For the last couple of years, I’ve been publishing my books exclusively through Amazon’s Kindle Select program. This enables my books to be borrowed by readers enrolled in Kindle Unlimited, which is essentially like Spotify for books, where you can borrow books for a monthly fee, and authors are paid around 0.004 cents per page you read.
In order for a book to be considered for Kindle Unlimited, that book has to be exclusive to Amazon. This means readers who use iBooks, Nook, Kobo, or other platforms couldn’t easily get my books, unless they purchased them from Amazon and used some piece of software to convert the file.
I chose to go with Kindle Unlimited because of the opportunity to reach a huge range of readers. It can be hard to convince readers to spend $3-5 on a book by an unknown author. However, in KU, readers can borrow as many books as they like, which means the barriers to trying my books are gone. For a new writer like me, that’s gold.
While for the most part, the experiment in KU has been a success, I’ve decided it is time to leave the program. My reasons for this mainly have to do with the way Amazon have been running the program – arbitrarily enforcing rules, their inability to deal with scammers or accurately account for the number of pages read in KU (and therefore, the correct amount owed to authors), the PageFlip issue, shutting down author accounts because their books had been pirated and therefore broke the exclusivity clause (not the author’s fault) … the list goes on. Every day when I check the author forums or Facebook pages I belong to, I hear more stories of woe, mostly from authors in the KU program.
I grew tired of constantly worrying if I was compliant, and I hated the reliance on a single platform for my income. I felt that I was helping to train readers to expect books for free, and since I pour everything I have into my books, I want them to be valued. These factors, coupled with the recent pageflip issues crippling my income and requests from readers to make my books widely available, making the switch was a no-brainer.
Over the last month I’ve been pulling my books one by one and publishing them across all platforms. So far, all of my Steffanie Holmes books have been published to Amazon, iBooks, B&N, Kobo, and Google Play. My S C Green books will follow a little later in the year.
I’d like to re-iterate that you can still buy my books from Amazon. The only thing you can’t do anymore is borrow them through the Kindle Unlimited program.
And, if you become a patreon supporter, you’ll get every book I’ve ever published for free.
Digging the Wolf and Writing the Wolf
To celebrate the wide launch, I’ve got Digging the Wolf on sale for $0.99 for the next couple of days. If you’ve ever wanted to read one of my paranormal romances, give this one a shot.
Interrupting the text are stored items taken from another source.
[MACE-MPA-0 (machine-learned potential)] L12 GaNi3: average volume per atom = 11.5 Å³/atom
[DFT (r2SCAN)] ScHfC2 [P63/mmc]: D(E) averaged from about 0.2 eV below to about 0.2 eV above E_F = 0.459 states/eV per atom
[PET-OMAD-S (machine-learned potential)] Cd5S3SeTe [Imm2] (remark: without LO-TO splitting): highest-frequency Γ mode without LO–TO splitting = 270 cm⁻¹
[hybrid DFT (HSE06)] GaAlS2Se [Cm], +1.2% uniaxial strain along [010]: computed minimum direct band gap = 3.103 eV
[hybrid DFT (HSE06)] Ga3AlGeAs2Se [Cm]: mean Ga–neighbor distance (4 nearest neighbors) = 2.485 Å, mean Al–neighbor distance (4 nearest neighbors) = 2.469 Å
[PET-OMAD-S (machine-learned potential)] Zn5SSe3Te [R3m]: average volume per atom = 18.6 Å³/atom
[DFT (r2SCAN)] Al2InN3 [Cmc2_1] (remark: without LO-TO splitting): highest-frequency Γ mode without LO–TO splitting = 729 cm⁻¹
[DFT (r2SCAN)] Sc2OS [R-3m]: ΔH_f = -2.54 eV/atom
[DFT (LDA)] ZnPdRhHf [I-4m2]: average volume per atom = 14.8 Å³/atom
[r²SCAN+rVV10] SrSe (strontium monoselenide) [P6_3/mmc]: average volume per atom = 30.9 Å³/atom [measured: SrSe (Fm-3m): volume = 30.23 Å³/atom (diffraction)]
[optB88-vdW] YCdCsF6 [P312]: average volume per atom = 21.3 Å³/atom
[r²SCAN+SOC] TaNb3Ni2 [Amm2]: average volume per atom = 15.4 Å³/atom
First-principles data

Formula & Case & Functional & Remark & Stable charge with the Fermi level at the VBM of amorphous Si3N4 [e] & Stable charge with the Fermi level at the CBM of amorphous Si3N4 [e] \\
\hline
dangling bond on a twofold-coordinated N atom (two Si neighbors) close to the SiO₂/Si₃N₄ interface & in the amorphous Si₃N₄, 4.4 Å away from interface 1 & HISS & one site in one model; shallow levels aren't counted & 1 & -1 \\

First-principles data

With HSE06-D3(BJ)//r2SCAN+rVV10, we obtain for a neutral S atom on Si's site in Si(001) surface with a 2×1 surface unit cell and Cl termination (2.36 nm² cell) (remark: r2SCAN+rVV10 missed its lab check) an E<sub>seg</sub>(9→3), inter-row site, negative = favourable of 0.18 eV, an E(layer 4, between dimer rows) − E(layer 9) of 0.08 eV, a segregation energy to the 4th atomic layer from the 9th, under a dimer row (negative = energetically favored) of -0.13 eV and a sixth-layer segregation energy, referenced to the ninth layer, negative if favourable of -0.02 eV.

We ran PBE on substitutional P on the C site (P_C) (3-fold site) in MoSiC2 (P63mc, No. 186) (P doping level: 6.25%) and found that its density of states N(E) averaged over approximately EF ± 0.4 eV is 0.456 states/eV per atom.
We ran r²SCAN on a (001)-oriented surface of YSc2N3 (Cmcm, No. 63) (11.7 Å slab) and found that its theoretical electronic band gap is 0.54 eV.
We ran HSE06@PBE on an atomically thin sheet of As2Se3 (P21/c, No. 14) (1 layer thick) and found that its theoretical lowest direct bandgap is 2.442 eV. When bulk As2Se3 (phase not stated) is measured, the smallest direct gap is 2.0 eV (single crystal, 300 K, optical absorption).
When a (010)-oriented surface of SiO2 (Pna21, No. 33) (10.7 Å slab) is calculated with rigid-ion Morse (force field) (remark: doubtful), the E_surf is 2.02 J/m^2. Measurements on SiO2 (phase not stated) find a mean surface energy of 0.287 J/m² (surface free energy in vacuo).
{"formula": "HfTiZr2Te8", "case": "sheet", "xc": "PBEsol", "theoretical E_gap [eV]": 0.00}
Simulation summary

With DFT-PBEsol, we obtain for MgO a bulk modulus B of 149 GPa. As measured, it has a bulk modulus of 159.9 GPa.

Calculations on HfTiC2 [P4/mmm] with rev-vdW-DF2 yield a near-Fermi-level density of states (DOS, window half-width ≈ 0.2 eV) of 0.149 states/eV per atom.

DFT results

δ-MoN (P63mc); PBE+D2; DOS within ~0.4 eV of E_F: 0.388 states/eV per atom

formula & method & remark & standard deviation over sites of the effective correlation energy U [eV] \\
\hline
one N atom replacing one O atom in amorphous In-Ga-Zn oxide (In:Ga:Zn atomic ratio 3:2:1) & HSE06 (relaxed in HSE06) & a learned potential made the glass; not checked against measurements, and a related check on crystals missed & 0.30 \\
First-principles data

We ran DFT (PBEsol) on a (10-11)-oriented rhombohedral Sn4Ti6Hf surface (space group R-3m) (4.8 Å film) and found that its surface formation energy is 1.64 J/m2.
When the (010) surface of Ta2Nb3Ru (space group Cmmm) (6.8 Å film) is calculated with r2SCAN meta-GGA, the vacuum work function is 4.54 eV.
We ran MEAM (force field) on a (100)-oriented orthorhombic Al2Fe3 surface (space group Fdd2) (4.3 Å film) (remark: doubtful: the cell's symmetry or starting geometry may have kept it from a lower structure) and found that its surface formation energy is 1.58 J/m2.
When a neutral Br monovacancy (site 3 of 3) in orthorhombic ZrIBr2 (space group Amm2) (32-atom cell, from the pure elements) is calculated with HSE06+D3(BJ) (remark: doubtful: it includes the strain energy of another functional's geometry), the defect formation energy is 4.30 eV.
We ran HSE06 hybrid DFT on S replacing O (6-fold site) in orthorhombic BiSr2RbO5 (space group Immm) (1 in 20) (remark: doubtful: it includes the strain energy of another functional's geometry) and found that its substitution energy is 3.66 eV.
We ran r2SCAN meta-GGA on a (111)-oriented film of Pt3Co (about 11 Å thick, with Zn for the outermost Co) and found that its near-Fermi-level density of states (DOS, window half-width ≈ 0.2 eV) is 0.888 states/eV per atom, its spin polarization around the Fermi energy is -16.35 % and its maximum local spin moment is 2.271 μB.
When the (100) surface of WMo2Al8 (space group C2/m) (9.0 Å film) is calculated with BLYP (remark: doubtful: it includes the strain energy of another functional's geometry), the surface formation energy is 1.70 J/m2.
When Br replacing S in orthorhombic SiS2 (1 in 32) is calculated with HSE06+D3, the a is 5.553 Å, the cell parameter along the b axis is 10.16 Å, the length of lattice vector c is 5.559 Å, the ⟨d⟩ from the doped site to its 2 NNs is 2.495 Å and the atomic volume change ΔΩ/Ω_0 is 0.778 %.
When orthorhombic Pd3Ag2Hg4 (space group Fmm2) is calculated with MACE-MPA-0 (machine-learned potential), the transverse elastic wave velocity in the polycrystal is 1.233 km/s and the Debye temperature from elastic constants is 156.2 K.
We ran r2SCAN meta-GGA on a neutral Ni monovacancy in tetragonal NiCoY2B2N2 (space group P-4m2) (32-atom cell) and found that its near-Fermi-level density of states (DOS, window half-width ≈ 0.4 eV) is 0.323 states/eV per atom.
When tetragonal Ru3MoSi2 (space group P4/mmm) is calculated with r2SCAN meta-GGA, the near-Fermi-level density of states (DOS, window half-width ≈ 0.4 eV) is 0.410 states/eV per atom.
We ran DFT (PBEsol) on monoclinic InZnAgSe3 (space group Cm) and found that its incompressibility is 57 GPa.
We ran vdW-DF2 on a (100)-oriented tetragonal GaIn2As2Sb surface (space group I-4m2) (4.3 Å film) (remark: doubtful: it includes the strain energy of another functional's geometry) and found that its surface formation energy is 0.33 J/m2.
When N substituting for O (site 3 of 4) in YScTi2O7 (space group C2) (14.3% N) is calculated with DFT-LDA, the calculated widest DOS gap near the Fermi level E_F is 2.552 eV and the calculated E_LUMO − E_HOMO is 0.000 eV.
When RuPd7Pt (space group Imm2) is calculated with r2SCAN meta-GGA (remark: doubtful: the cells may be in different spin or electronic states, so their differences needn't come from the stated change), the nearest-neighbor distance averaged over all atoms is 2.739 Å, the a is 3.924 Å, the cell parameter along the b axis is 8.304 Å, the length of lattice vector c is 8.311 Å, the average distance between Pt and its 12 nearest neighbours is 2.777 Å and the average distance between Pd and its 12 nearest neighbours is 2.773 Å.
We ran DFT (PBEsol) on Ti replacing vanadium in tetragonal VLiN2 (space group I-42d) (1 in 10) (remark: doubtful) and found that its net spin magnetic moment per cell is 0.388 μB and its maximum local spin moment is 0.021 μB.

Calculated properties

ε-Ag3Sn in Pmmn, orthorhombic, Cl interstitial
functional: r2SCAN
binding energy E_b of one inserted Cl atom: -1.23 eV
partial atomic volume of a single added Cl atom: 40.0 Å³
change in total magnetic moment of the cell on adding one Cl atom: 0.00 μB

intermetallic MnNi5 in Cmmm, orthorhombic, Cl interstitial
functional: r2SCAN
remark: with the framework broken
binding energy E_b of one inserted Cl atom: -3.65 eV

intermetallic MgCu5 in R32, rhombohedral, Cl interstitial
functional: r2SCAN
remark: sensitive to the k-mesh, with the framework broken
binding energy E_b of one inserted Cl atom: -1.78 eV

GeLaMgSi in I4_1/amd, tetragonal, Cl interstitial
functional: r2SCAN
binding energy E_b of one inserted Cl atom: 1.91 eV
partial atomic volume of a single added Cl atom: 15.3 Å³
change in total magnetic moment of the cell on adding one Cl atom: 0.00 μB

intermetallic ScRhAl5 in P4/mmm, tetragonal, Cl interstitial
functional: r2SCAN
binding energy E_b of one inserted Cl atom: -1.91 eV
partial atomic volume of a single added Cl atom: 20.4 Å³
change in total magnetic moment of the cell on adding one Cl atom: 0.00 μB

AND, the latest book in my Wolves of Crookshollow series, Writing the Wolf, is now available for pre-order on Amazon, B&N, and iBooks (Google Play and Kobo coming soon). Grab your copy today and be one of the first to read it on your chosen platform.
What’s next for me?
Now that my books are wide, I’m focusing on growing my audiences on these platforms with some targeted ads. In March, our new urban fantasy book Ossified State will be published. Then I’ll need to write book 3 in the Witches of the Woods series, books 3-4 in the Crookshollow Wolves series, as well as books 3-4 in the Chronicles of the Wraith series. I want all 3 series wrapped up by the end of the year, so 2018 will be a year of new projects and new worlds.
So that’s me, leaving behind the shackles of Amazon exclusivity and off on a multi-platform adventure. I hope you’ll come along for the ride!